A task force from the American Psychological Association has argued that suspension and expulsion based on zero tolerance policies in schools can lead students to feel “shame, alienation, rejection, and breaking of healthy adult bonds.” Authors of the CCSR report agree, finding that schools relying heavily on suspension create poor climates for instruction and learning, and harm students’ perception of peer relationships and safety.

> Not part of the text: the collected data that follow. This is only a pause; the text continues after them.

DFT results

When Sr₂TeCl₂ in R-3m, No. 166 (lattice parameters set to Sr₂TeBr₂ values) is calculated with rev-vdW-DF2, the elastic constant C33 is 1.60 GPa, the elastic constant C44 is 1.42 GPa and the VRH Poisson's ratio is 0.165.
When intermetallic ScRhSnAl₄ in P4/mmm, No. 123 is calculated with HSE06, the elastic constant C33 is 207.3 GPa, the elastic constant C44 is 36.62 GPa, the VRH Poisson's ratio is 0.283, the isotropic aggregate VP is 5.933 km/s, the S-wave velocity of the polycrystalline material is 3.265 km/s and the θD^el is 414.9 K.
When KBrF₆ (potassium hexafluorobromate) in R-3m, No. 166 is calculated with r2SCAN, the elastic constant C33 is 48.20 GPa, the elastic constant C44 is 7.63 GPa, the VRH Poisson's ratio is 0.305, the isotropic aggregate VP is 3.375 km/s, the S-wave velocity of the polycrystalline material is 1.787 km/s and the θD^el is 241.8 K.
When CsClF in I4/mmm is calculated with BEEF-vdW, the elastic constant C33 is 36.12 GPa, the elastic constant C44 is 3.74 GPa, the VRH Poisson's ratio is 0.324, the isotropic aggregate VP is 2.695 km/s, the S-wave velocity of the polycrystalline material is 1.374 km/s and the θD^el is 145.2 K.
When barium silver indium silicide (Ba₂Ag₄InSi₃) in P-4m2, No. 115 is calculated with PBEsol, the elastic constant C33 is 106.1 GPa, the elastic constant C44 is 40.52 GPa, the VRH Poisson's ratio is 0.296, the isotropic aggregate VP is 4.106 km/s, the S-wave velocity of the polycrystalline material is 2.208 km/s and the θD^el is 261.4 K.
When Nb8In in I4/mmm is calculated with r2SCAN, the elastic constant C33 is 239.6 GPa, the elastic constant C44 is 48.21 GPa, the VRH Poisson's ratio is 0.394, the isotropic aggregate VP is 4.982 km/s, the S-wave velocity of the polycrystalline material is 2.088 km/s and the θD^el is 266.0 K.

One teacher interviewed for the study said that when youth are suspended, “that puts them behind in class work, school work, homework. So, then, when they come back [to school], and they’ve missed out on [that] instructional time, then they’re frustrated because we’re on something else [now]…[And] then you’re acting up again because you’ve missed out on something [else] and so…you’re frustrated because…you’re lost and you don’t know where [the class] is at.” CCSR authors labeled this pattern as a “vicious cycle of misunderstanding, misbehavior, and missed instruction.” They also found that half of suspensions in CPS are given without any complementary strategy to prevent the behavioral issue from recurring, such as a parent conference, restorative justice measures, or other practices that could make it less likely that the student would be suspended again. And in the schools that have the highest rates of suspension, it’s not clear that these measures make a difference.
These findings suggest that the district’s recent push for all schools to find alternatives to suspension are a move in the right direction, but that there are more fundamental questions of climate that need to be addressed on a school-by-school basis. Just as a teacher uses both whole-class strategies and special interventions designed just for struggling students, CPS needs to focus hard on those 25% of schools that are suspending a third or more of their students every year. If we are serious about cutting down suspensions, it will require identifying those schools that are suspending students at extremely high rates and digging deep to understand what support is needed to help school leaders find alternatives: additional counseling resources, ongoing professional development on the use of restorative justice, new parent engagement strategies, or other interventions.